Digital cameras have become ubiquitous, to the point where it is almost impossible to be somewhere out of reach of someone’s camera. It has reached the point where Panasonic has announced a cellular phone with a 1″ sensor camera (actually, a camera with a GSM chipset), replete with Zeiss optics. Whether that appeals to you or not it is a sign of the widespread commodification of technology that was only available in specialized camera gear just a few years ago.
With that backdrop it has become truly rare to see an advance that changes your mind about where the technology will be in two years from now. For me, that happened when I watched this video:
Nice video, yes. But it was shot on a Sony A7s mirrorless camera, with a full moon as its only light source. Yes, f/1.4 optics and dizzying ISO numbers are employed. The author states that the bulk of the video, apart from the opening two scenes were shot at 1/30th, f/1.4, ISO 12,800 (I’m assuming that 1/30th is based on 30fps video). That is “bonkers” as we say in my neck of the woods.
Sony release their own video showing a dawn campfire scene, with similar dropping of jaws:
“Bonkers” aside, it points to a benchmark for the next generation of sensors that will be in cameras like my Oly E-M10, and not just in a $2500 USD Sony body. Not that $2500 is astronomical money. You would spend much more on the pro offerings from Nikon or Canon, and the good folks at Leica will gladly take 8,000 Tricky Dick Fun Bucks in exchange for a bare M8 body. None of those cameras will do what the A7s does in this video. The implications of this kind of high-ISO performance: Setting Auto ISO with an upper limit of 12,800 and actually using it, not paying a brutal price in terms of noise and digital “grain”, and not needing a shutter speed that would make Edward Weston weak in the knees… That is where this video points.
And as nerdly as that idea is, it has real implications for those of us who shoot primarily in available light. I might shoot with flash once a year. Maybe not even once a year. So rarely, in fact, that I started practicing with a flash for no reason other than I didn’t want to completely forget how to use one. It has implications for me personally as I shake down my E-M10 and compare images to both the geyser of images on the internet taken with similar mirrorless systems, and my archive of images taken with my Nikon D300.
Every camera system is a web of trade-offs. Your parameters are physical size, resolution, focus speed, max shutter speed, low light performance and other dynamic range considerations, firmware/processing/raw specs, and overall ergonomics. I’m sure there are more but those are the big ones that come to mind. Accessory issues like lens selection, flash system, compatibility with legacy lenses… those also play a part. But if you shoot in low light and want to be able to use normal shutter speeds without suffering with noisy images, then you really care about dynamic range and noise, and as long as you get a few good lenses you can call it a day.

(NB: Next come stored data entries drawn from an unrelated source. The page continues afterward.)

DFT results

Q: What does r2SCAN on r2SCAN+rVV10 geometries give for a Si atom (in SiH3; bonded to 3 H, and to Si of the surface) of reacted SiH4 (split into SiH3 (on Si) and H (on Si)) on bare Si(100), with buckled dimers (p(2×2)) (coverage 0.85 per nm²) (remark: other products may be lower)?
A: The ground-state q_Bader(Si) is 2.00 e, the QTAIM charge of Si in the presence of the core hole, including the hole's charge is 0.84 e and the increase in the adsorbate's Bader electron population with the core hole (an overestimate of the charge transfer) is 0.93.

Task: estimate the r2SCAN with HSE06 band edges result for an interstitial Fe atom (Fe_i) in zincblende AsGa (with the pure elements as reservoirs) (remark: a lower state may be missing; not checked against measurements).
Answer: formation energy for EF in the middle of the band gap 2.40 eV and energetically most favorable charge state, Fermi level halfway between VBM and CBM 1 e

Q: What does r2SCAN + Boltzmann transport with a constant mean free path give for Pt2Si2Y [I4/mmm, #139] (r2SCAN structure) (remark: this method missed its lab check)?
A: The low-field Hall coefficient R0 for H ∥ a at T = 295 K is 1.59 ×10⁻¹⁰ m³/C, the RH (ordinary, B → 0, B ∥ c, T = 295 K, negative if electron-like) is -0.165 ×10⁻¹⁰ m³/C and the direction-averaged initial slope dρ_H/dB of the ordinary Hall resistivity at 295 K (negative if electron-like) is 1.01 ×10⁻¹⁰ m³/C.

Task: estimate the HSE06 (partly with r2SCAN force constants) + T-matrix and Boltzmann transport result for Ti on Ga's site in ZnInGaO4 [R3m] (ordered model, charge +1, no free-carrier scattering, 1e20 defects/cm³, 300 K, relaxation-time approximation) (remark: the same calculation in r2SCAN missed its lab check on dopants that give free carriers; the defect's scattering is probably a little low; the real, disordered material conducts heat much less well).
Answer: vibrational frequency below which modes carry 50% of the phonon heat flux 1.8 THz and phonon mean free path Λ corresponding to a normalized cumulative thermal conductivity of 50% 180 nm

Q: What does ωB97X-D3(BJ) give for gaseous Al(OAc)2⁺ (singlet, cation of: bis(acetato)aluminium)?
A: The ZPE correction is 2.873 eV.

Q: What does ωB97M-V without VV10//ωB97X-D3(BJ) give for gaseous Sn(NEtMe) (name: (ethylmethylamido)tin)?
A: The magnitude of the dipole moment is 0.84 D.

Task: estimate the transition-state theory with Eckart tunneling on PBE0-D3(BJ)//ωB97X-D3(BJ) result for the gas-phase reaction Al(CH3CH(CH3)O)(CH3)2 + SiH3OH → Al(CH3CH(CH3)O)(OSiH3)(CH3) + CH4 (second reactant: a molecular model of a lone silanol, in its smallest model; surface modeled: silica) (remark: not checked against measurements; overstated, as the saddle lies below the reactants).
Answer: log10(k∞/cm³ molecule⁻¹ s⁻¹) at 100 °C -12.5, log10(k∞/cm³ molecule⁻¹ s⁻¹) at 200 °C -13.2, log10(k∞/cm³ molecule⁻¹ s⁻¹) at 300 °C -13.6 and log10(k∞/cm³ molecule⁻¹ s⁻¹) at 400 °C -13.9

Task: estimate the rev-vdW-DF2 result for 1L-MoS2 on polar 1L-CuInP2S6 (2×2 on 1×1 cells, the polar layer strained to fit, the polar layer's dipole away from MoS2, which lies on its side without the Cu) (remark: not checked against measurements).
Answer: valence band maximum with respect to the top-surface vacuum level -6.168 eV and conduction-band minimum (CBM) measured from the upper-surface vacuum level -5.308 eV

Q: What does r²SCAN give for a metal with a share of the trapped electrons at an O vacancy holding one H (charge -1; with two electrons trapped on metals) in amorphous multicomponent oxide with In, Ga and Zn cations in a mole ratio of 2:1:2 (remark: such values missed their lab check; a learned potential made the glass; most sites may ionize in a larger cell; some sites aren't minima in HSE06; some sites include a lasting rearrangement of the glass; most sites are probably less stable than at charge +1)?
A: The site-averaged magnitude of the ⁷¹Ga NMR quadrupolar coupling C_Q (5 such Ga sites) is 22.9 MHz, the lowest absolute value of e²qQ/h (C_Q) for ⁷¹Ga among 5 such sites occupied by gallium is 15.3 MHz, the greatest absolute value of e²qQ/h (C_Q) for ⁷¹Ga among 5 such sites occupied by gallium is 28.5 MHz and the SD (1σ) of absolute ⁷¹Ga C_Q values (5 Ga sites) is 5.4 MHz.

Task: estimate the transition-state theory on optB88-vdW//r2SCAN+rVV10 (no better than guessing on published processes) result for the initial uptake of bis(ethylcyclopentadienyl)ruthenium after the inhibitor hexamethyldisilazane (100 Pa; a layer with a one-molecule gap in each cell wherever it stays, which leaves SiOCH with none) on bare Ru(0001) vs. methylated a-SiO2 as a SiOCH model (2.8 nm⁻² Si-CH3, 1.4 nm⁻² OH) (precursor at 10 Pa) (remark: r2SCAN+rVV10 missed its lab check on sticking probabilities; first steps on ideal surfaces, not a film's selectivity; one patch of a glass that a learned potential made; the limits are for a further step that takes 1 s or no time; the slab may have a lower form; this approach missed its lab check on selectivity; uptake on Ru(0001) may be too high; uptake on SiOCH may be too high).
Answer: log10 uptake-rate ratio, Ru(0001) over SiOCH, at 150 °C (lower bound) 14.4 and upper bound on log10 of the uptake-rate ratio, Ru(0001) to SiOCH, at 150 °C 18.1

Q: What does r2SCAN+rVV10 give for a free-standing (011) film of 8 cation layers cut from polar orthorhombic (Pca21) Hf0.5Zr0.5O2 (polar axis c, Hf and Zr in alternate planes, at +1.5% biaxial strain, with 1 × (OH⁻ added on the positive face and H⁺ added on the negative face) per 39 Å² cell) (remark: not checked against measurements)?
A: The average bond length of 2-fold coordinated O at the negative polar surface is 2.06 Å, the mean Bader charge on O atoms coordinated to 2 cations on the negatively poled surface is -1.31 e, the average bond length of 3-fold coordinated O at the negative polar surface is 2.13 Å, the mean Bader charge on O atoms coordinated to 3 cations on the negatively poled surface is -1.32 e, the mean metal–OH distance for OH bonded to 2 metal atoms at the negative polar face is 2.22 Å and the ⟨q_Bader⟩ for OH coordinated by 2 cations on the negative polar face is -0.71 e.

Q: What does r2SCAN+rVV10//rev-vdW-DF2 give for the reaction Pt(acac)2(g) + SiH4(g) → PtSi(s) + 2 CH3C(O)CHCCH2(g) + H2(g) + 2 H2O(g) (acac: acetylacetonate) (remark: this method missed its lab check, putting depositions too far uphill)?
A: The electronic energy of reaction is 0.94 eV, the reaction free energy at 200 °C with each gas at 1 bar is -1.69 eV, the reaction free energy at 300 °C with each gas at 1 bar is -2.20 eV and the reaction free energy at 400 °C with each gas at 1 bar is -2.72 eV.

Q: What does DD-r2SCAN give for an interstitial H atom (H_i) in monoclinic HfO2 (net spin 0 μB at charge +1 and 1 μB at charge 0, in a metastable form at charge 0) (remark: one charge is never the lowest (negative U); such values missed their lab check)?
A: The vertical optical transition energy for electron ionization at q = 0 is 1.71 eV.

Task: estimate the r2SCAN-D4//PBE0-D3(BJ) result for the gas-phase reaction InCl3 → InCl2 + Cl (remark: not checked against measurements).
Answer: BDE at 298 K 352.8 kJ/mol

Q: What does transition-state theory on ωB97M-V//PBE0-D3(BJ) give for the gas-phase reaction SiH2I2 + NH3 → SiH2I(NH2) + HI (remark: not checked against measurements; the barrier from the reactants' complex may be much higher)?
A: The base-10 logarithm of the per-molecule reaction rate in s⁻¹ at 200 °C and p(co-reactant) = 100 Pa is 0.5, the base-10 logarithm of the per-molecule reaction rate in s⁻¹ at 300 °C and p(co-reactant) = 100 Pa is 0.9 and the base-10 logarithm of the per-molecule reaction rate in s⁻¹ at 400 °C and p(co-reactant) = 100 Pa is 1.1.

Q: What does HSE06 give for a W-for-Zr substitution (WZr) in ferroelectric orthorhombic O2Zr?
A: The shortest W–O separation, defect charge +2 is 1.81 Å, the tungsten displacement from the lattice site in the +2 charge state is 0.03 Å, the shortest W–O separation, defect charge +1 is 1.93 Å, the tungsten displacement from the lattice site in the +1 charge state is 0.04 Å, the shortest W–O separation, defect charge 0 is 2.03 Å and the tungsten displacement from the lattice site in the 0 charge state is 0.06 Å.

So there it is. Sony, the company known for horrible user interfaces, worse software, and even worse tech choices (minidisc, beta-max…) kicks sand in the face of the cool kids over at Nikon, Canon, and Leica. Sure, those guys all use some of Sony’s sensors. But they don’t have this kind of performance. I give them a huge amount of credit, maybe enough to put their camera on my wish list (I still have PTSD from some earlier Sony purchases).